The revelations to the Guardian of the NSA’s secret court orders to siphon metadata from the majority of Americans’ cell phone conversations launched wide-ranging concern over the program. That only increased with the disclosure of further programs from the agency — with codenames like PRISM and BLARNEY — that allow access to the content of information sent across some of the Internet’s most popular platforms. The response from privacy advocates across the political spectrum has been condemnation of the programs’ secrecy and overarching intrusiveness on the part of the federal government.
However, that focus on the potential violations of civil liberties is being undercut the more former NSA contractor Edward Snowden reveals. The shift began with the news that President Obama had signed off on a directive to begin planning for how the United States could bring to bear offensive capabilities in cyberspace and against whom. A summary of the directive had been made public months earlier, but the directive itself had remained classified and secret until it was first reported in the Guardian. While the previous leaks had been related to the public’s right to know about what actions the government was taking against U.S. citizens, the cyberwar document could not be considered the same.

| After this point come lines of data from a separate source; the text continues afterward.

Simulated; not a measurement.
{"formula": "Sr2SiS4", "space_group": "P2_1/m", "property": "surface energy and band edges", "of": {"face": "(0 1 1)", "termination": "SrS, with S at 0.28 Å beneath it as cut"}, "method": {"name": "r²SCAN on a slab, with HSE06 for the band edges that are marked so", "program": "dft", "known_error": "In our tests on ten faces, ionisation energies were on average 0.4 eV off in HSE06 and 0.8 in r²SCAN, and up to 1.1 and 1.7 too low (MgO), and seven faces' affinities 0.3 and 0.4 eV off on average, and up to 0.9 and 1.2; the surface energy is untested."}, "notes": ["The cut breaks 14.7 Sr–S (3.01 to 3.51 Å) bonds per nm², for the two new faces together.", "The slab is bare and stoichiometric. A learned potential (PET-OMat) chose its cut and starting positions, from which r²SCAN relaxed it, with its middle held. A reconstruction may have been missed.", "The remaining notes are on the crystal's structure and ground state.", "The gap in r²SCAN is typically 20 to 30% too narrow, by our tests."], "caution": "The crystal's structure or ground state is in some doubt; see the notes after the results.", "structure": {"cell": {"a": 6.602, "b": 6.659, "c": 8.261, "beta": 108.25}, "sites": [["Sr", "2e", 0.216, 0.25, 0.0482], ["Sr", "2e", 0.2751, 0.25, 0.5707], ["Si", "2e", 0.7788, 0.25, 0.2033], ["S", "2e", 0.5827, 0.25, 0.3644], ["S", "2e", 0.6134, 0.25, 0.9382], ["S", "4f", 0.0101, 0.5016, 0.737]], "relaxed_in": "r²SCAN", "starting_structure": "a calculated one from the Materials Project", "slab": {"atoms": 56, "thickness_A": 20.3, "surface_cell": {"a": 6.6, "b": 10.61, "gamma": 75.9}}}, "values": {"surface_energy_J_per_m2": 0.33, "ionisation_energy_eV": 5.38, "electron_affinity_eV": 1.97, "ionisation_energy_hse06_eV": 5.76, "electron_affinity_hse06_eV": 1.8, "gap_at_face_eV": 3.4, "tensile_surface_stress_averaged_over_directions_N_per_m": 0.2, "outer_atoms_move_out_from_slab_middle_A": {"S": -0.03, "Sr": -0.44}}, "ground_state": {"method": "r²SCAN", "program": "dft", "energy_above_hull_meV_per_atom": 0, "magnetic_order": "none"}, "notes_on_the_results": {"notes": ["The remaining notes are on the crystal's structure and ground state.", "Learned potentials relaxed some other structures of this formula and put them higher, and DFT didn't calculate them, so one may still be lower."]}, "run_times": {"this_property": ["The learned potential PET-OMat, first guess at the structure, which DFT may not use (14 atoms): 13 s on 4 vCPUs (AMD EPYC).", "The learned potential PET-OMat, screening and relaxations of candidate slabs, 3 runs (at most 128 atoms): from 47 s (1 face) to 5.2 min (13 faces) on 16 vCPUs (Intel Xeon), summing to 7.3 min.", "r²SCAN relaxation in a fixed cell, 6 runs (cell with vacuum): from 12 s (28 atoms, 9 k-points, 5 steps) to 40 s (56 atoms, 6 k-points, 5 steps) on 16 vCPUs (AMD EPYC), summing to 2.5 min.", "r²SCAN single point, 7 runs (cell with vacuum): from 12 s (28 atoms, 12 k-points) to 61 s (56 atoms, 8 k-points) on 16 vCPUs (AMD EPYC), summing to 3.0 min.", "r²SCAN single point, 5 runs: from 13 s (14 atoms, 60 k-points) to 25 s (28 atoms, 4 k-points, cell with vacuum) on 4 vCPUs (AMD EPYC), summing to 85 s.", "r²SCAN single point with band energies, 3 runs (cell with vacuum): from 39 s (42 atoms, 12 k-points, bands at 16 k-points) to 69 s (56 atoms, 8 k-points, bands at 17 k-points) on 16 vCPUs (AMD EPYC), summing to 2.5 min.", "r²SCAN single point with band energies, 2 runs (14 atoms, bands at 1 k-point): 8 s (24 k-points) and 10 s (3×3×3 k-mesh) on 4 vCPUs (AMD EPYC).", "HSE06 single point with band energies (14 atoms, 3×3×3 k-mesh, bands at 2 k-points): 12 s on 16 vCPUs (AMD EPYC).", "HSE06 single point, 3 runs (4 k-points, cell with vacuum): from 5.1 min (28 atoms) to 14 min (42 atoms) on 16 vCPUs (AMD EPYC), summing to 25 min.", "Together these used 11 vCPU-hours.", "These runs were for 3 cuts of its faces together."]}}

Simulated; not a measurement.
{"formula": "MnCoB", "space_group": "Pnma", "property": "electric field gradients and quadrupole couplings", "method": {"name": "r²SCAN", "program": "dft", "known_error": "In our tests on 74 crystals, none a known magnet or with a U, 83 quadrupole couplings lay typically 10% from the measured ones, but small ones can be far off, and in four salts with nearly degenerate d orbitals Fe's Mössbauer splittings were mostly 1.6 to 3 times too large."}, "notes": ["The gradients are for atoms at rest. Vzz is the tensor's principal value of largest size. A coupling is the size of eQVzz/h, for the isotope's tabulated quadrupole moment Q (Stone, IAEA, INDC(NDS)-0833, 2021).", "The gradients are those of the magnetic state, whose order, uneven filling of the orbitals or slight distortion can give a site a gradient or an asymmetry that the structure's symmetry forbids. Where it makes a site's atoms differ, the largest is given. An NQR line leaves out the hyperfine field of that order, which would split it.", "The remaining notes are on the crystal's structure and ground state.", "r²SCAN puts the magnetic metals Cr, Fe and Co too low in energy beside many of their compounds, so one that has been made can seem unstable, most of all where that element is among its competing phases.", "r²SCAN can give a metal moments that are too large, or that the real one lacks, and can choose the wrong order.", "r²SCAN's large moments on Mn made several metals' volumes over 5% too large in our tests."], "caution": "Some of these results are doubtful; see the notes after them.", "structure": {"cell": {"a": 5.717, "b": 2.965, "c": 6.745}, "sites": [["Mn", "4c", 0.0292, 0.25, 0.1705], ["Co", "4c", 0.1498, 0.25, 0.5609], ["B", "4c", 0.2707, 0.25, 0.8617]], "relaxed_in": "r²SCAN", "starting_structure": "a calculated one from the Open Quantum Materials Database"}, "values": {"sites": {"Mn": {"Vzz_1e21_V_per_m2": 0.51, "asymmetry": 0.34, "isotope": "55Mn", "quadrupole_coupling_size_MHz": 4.05, "highest_NQR_line_MHz": 1.19}, "Co": {"Vzz_1e21_V_per_m2": 4.56, "asymmetry": 0.47, "isotope": "59Co", "quadrupole_coupling_size_MHz": 46.3, "highest_NQR_line_MHz": 9.69}, "B": {"Vzz_1e21_V_per_m2": -0.35, "asymmetry": 0.2, "Vzz_axis": "at 48° to its shortest bond (to Co)", "isotope": "11B", "quadrupole_coupling_size_MHz": 0.346, "highest_NQR_line_MHz": 0.174}}}, "ground_state": {"method": "r²SCAN", "program": "dft", "energy_above_hull_meV_per_atom": 56, "magnetic_order": "ferromagnetic"}, "notes_on_the_results": {"notes": ["By Löwdin's projections, B's p orbital along the axis of Vzz holds 1.02 electrons, and the two across it 0.96 each on average. These counts move charge from anions to cations, so they compare only between sites with like neighbours, and to about 0.03 electron. In our tests an imbalance of under 0.2 electron followed the gradient poorly.", "At Mn and Co, a coarser mesh of k-points may change the gradient by up to a quarter, or by 0.04 × 10²¹ V/m² where it is small.", "The remaining notes are on the crystal's structure and ground state.", "The crystal lies 56 meV per atom above another structure of this formula, one from Alexandria in space group Pmma."]}, "run_times": {"this_property": ["r²SCAN single point with electric field gradients, 2 runs (12 atoms, spin-polarised): 40 s (720 k-points) and 88 s (1,680 k-points) on 16 vCPUs (AMD EPYC).", "r²SCAN single point (12 atoms, 720 k-points, spin-polarised): 54 s on 16 vCPUs (AMD EPYC).", "Together these used 49 vCPU-minutes."]}}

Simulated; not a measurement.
{"formula": "CrRuO4", "space_group": "I4_1md", "property": "magnetocrystalline anisotropy and orbital moments", "method": {"name": "r²SCAN with spin–orbit coupling, by second variation with a local stand-in for r²SCAN's exchange–correlation kernel in the spins' response", "program": "dft", "known_error": "On 20 ferromagnetic metals in our tests, given their measured structures and orders, it had the measured easy direction for 15 and the anisotropy constant within a factor of two for 10, but another order can reverse its sign."}, "notes": ["The finest k-mesh has 2,744 points, with 78 empty bands and a smearing of 0.1 eV.", "An element's sites are numbered as they come in the structure.", "The remaining notes are on the crystal's structure and ground state.", "r²SCAN+U can choose the wrong magnetic order, or give one to a crystal that really has none."], "caution": "The crystal's structure or ground state is in some doubt; see the notes after the results.", "values": {"anisotropy_constant_MJ_per_m3": null}, "structure": {"cell": {"a": 6.441, "c": 5.934}, "sites": [["Cr", "4a", 0, 0, 0], ["Ru", "4a", 0, 0, 0.4889], ["O", "8b", 0, 0.1996, 0.2519], ["O", "8b", 0, 0.1925, 0.7469]], "relaxed_in": "r²SCAN+U (U = 1 eV on Cr)", "starting_structure": "a calculated one from the Alexandria database"}, "ground_state": {"method": "r²SCAN+U", "program": "dft", "energy_above_hull_meV_per_atom": 0, "magnetic_order": "ferrimagnetic"}, "notes_on_the_results": {"notes": ["None of the figures below is given as a value, since it is an oxide or a halide that comes out as a metal, which is often false and then spoils the anisotropy.", "Spin–orbit coupling is added to the collinear state by second variation. In r²SCAN the spin moments within atomic spheres are Cr 2.13, Ru −1.31, O1 −0.20, O2 −0.15 μB. This calculation leaves out the U, so its moments and gap differ from the ground state's. The magnetic atoms are taken to be those of Cr and Ru.", "The spins come out lying in the plane at right angles to c. Along c they cost 0.81 meV per magnetic atom more, so K = −4.21 MJ/m³, to within about 0.04 from the k-points and their smearing.", "Orbital moments within atomic spheres, in second variation, with the spins along c and then along a, and positive where parallel to the atom's spin: Cr −0.025 and −0.024; Ru −0.004 and −0.002; O1 0.003 and 0.004; O2 0.006 and 0.003 μB.", "In the calculated order, spins are opposed in all of the Cr–Ru pairs at 2.90 Å and in all at 3.03 Å. The real crystal's pattern can be another.", "The remaining notes are on the crystal's structure and ground state.", "The crystal comes out as a metal with its U, which suits insulators: a U favours moments, and an order of charges or orbitals that would open a gap can be missed.", "The ground state leaves out spin–orbit coupling, which is strong on Ru, and can change or remove the moments, and with them the order and any gap."]}, "run_times": {"this_property": ["r²SCAN single point with force-theorem magnetic anisotropy, 2 runs (12 atoms, 7×7×7 k-mesh, spin-polarised): 35 s and 87 s (14×14×14 k-mesh for the non-self-consistent bands) on 16 vCPUs (AMD EPYC).", "pymatgen, Ewald sums of magnetic dipoles: 1 s on 4 vCPUs (AMD EPYC).", "Together these used 33 vCPU-minutes."]}}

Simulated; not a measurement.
{"formula": "CoRuIr", "space_group": "Imm2", "property": "plasma frequency and Fermi velocity", "method": {"name": "r²SCAN", "program": "The DFT code and BoltzTraP2 26.3.1", "known_error": "In our tests on 28 metals, its plasma frequencies missed the measured ones by 13% in the median and were mostly too high, most of all in the magnets Fe and FeSn, at 1.7 and 2.6 times the measured."}, "notes": ["BoltzTraP2 interpolated the bands from 6084 irreducible k-points. The sums over the Fermi surface are at 300 K, without spin–orbit coupling. The plasma frequency is Drude's, unscreened. All electrons are taken to have one mean free path λ, which isn't calculated. Correlations that make electrons heavier are left out.", "These are the figures of the magnetic order that is given, and can change much with that order.", "The remaining notes are on the crystal's structure and ground state.", "r²SCAN puts the magnetic metals Cr, Fe and Co too low in energy beside many of their compounds, so one that has been made can seem unstable, most of all where that element is among its competing phases.", "r²SCAN can give a metal moments that are too large, or that the real one lacks, and can choose the wrong order."], "values": {"plasma_frequency_eV": 6.86, "rms_fermi_velocity_1e5_m_per_s": 4.77, "resistivity_times_mean_free_path_1e-16_ohm_m2": 5.35, "lowest_plasma_frequency_eV": 6.52, "highest_plasma_frequency_eV": 7.33, "resistivity_times_mean_free_path_along_best_axis_1e-16_ohm_m2": 4.63, "resistivity_times_mean_free_path_along_worst_axis_1e-16_ohm_m2": 5.84, "spin_polarisation_of_current_percent": -22}, "structure": {"cell": {"a": 2.668, "b": 3.68, "c": 7.862}, "sites": [["Co", "2a", 0, 0, 0], ["Ru", "2a", 0, 0, 0.3361], ["Ir", "2a", 0, 0, 0.6659]], "relaxed_in": "r²SCAN", "starting_structure": "a calculated one from the Alexandria database"}, "ground_state": {"method": "r²SCAN", "program": "dft", "energy_above_hull_meV_per_atom": 114, "magnetic_order": "ferromagnetic"}, "notes_on_the_results": {"notes": ["The plasma frequency is 7.33 eV along a, 6.70 along b and 6.52 along c, with a root mean square of 6.86.", "The resistivity times λ is 4.63 × 10⁻¹⁶ Ω m² along a, 5.76 along b and 5.84 along c, with a harmonic mean of 5.35.", "The mean plasma frequency is 4.28 eV for the majority spin and 5.36 eV for the minority spin, which add in squares. In these sums the two spins have 0.40 and 0.62 states per eV and atom, with root-mean-square velocities of 4.77 and 4.78 × 10⁵ m/s. With one relaxation time, the current's spin polarisation is 22%, in favour of the minority spin."]}, "run_times": {"this_property": ["r²SCAN single point with band energies, 13 runs (3 atoms, 6,400 k-points, spin-polarised): from 17 s to 54 s (both of those: bands at 1,014 k-points) on 16 vCPUs, summing to 8.5 min.", "BoltzTraP2, band interpolation and Boltzmann transport, 3 runs (3 atoms): from 13 s (11 bands, 308 irreducible k-points) to 45 s (12 bands, 2,236 irreducible k-points) on 4 vCPUs (AMD EPYC), summing to 76 s.", "BoltzTraP2, band interpolation and Boltzmann transport (3 atoms, 12 bands, 6,084 irreducible k-points): 2.3 min on 32 vCPUs (AMD EPYC).", "Together these used 3.6 vCPU-hours."]}}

Likewise, the next scoop featured what was touted as an all-seeing system through which the NSA could easily sort through where the communications data it collects came from — including the United States. Its existence has caused no small amount of trouble for Director of National Intelligence James Clapper, who had previously indicated to Congress that the NSA did not collect this type of information from Americans without a warrant. “Not wittingly, there are cases where they could inadvertently perhaps collect, but not wittingly,” Clapper told Congress at the time. What the program — known as Boundless Informant — revealed, however, went beyond the information collected on U.S. citizens, instead also detailing the NSA’s collection work from networks in Iran, India, and Pakistan.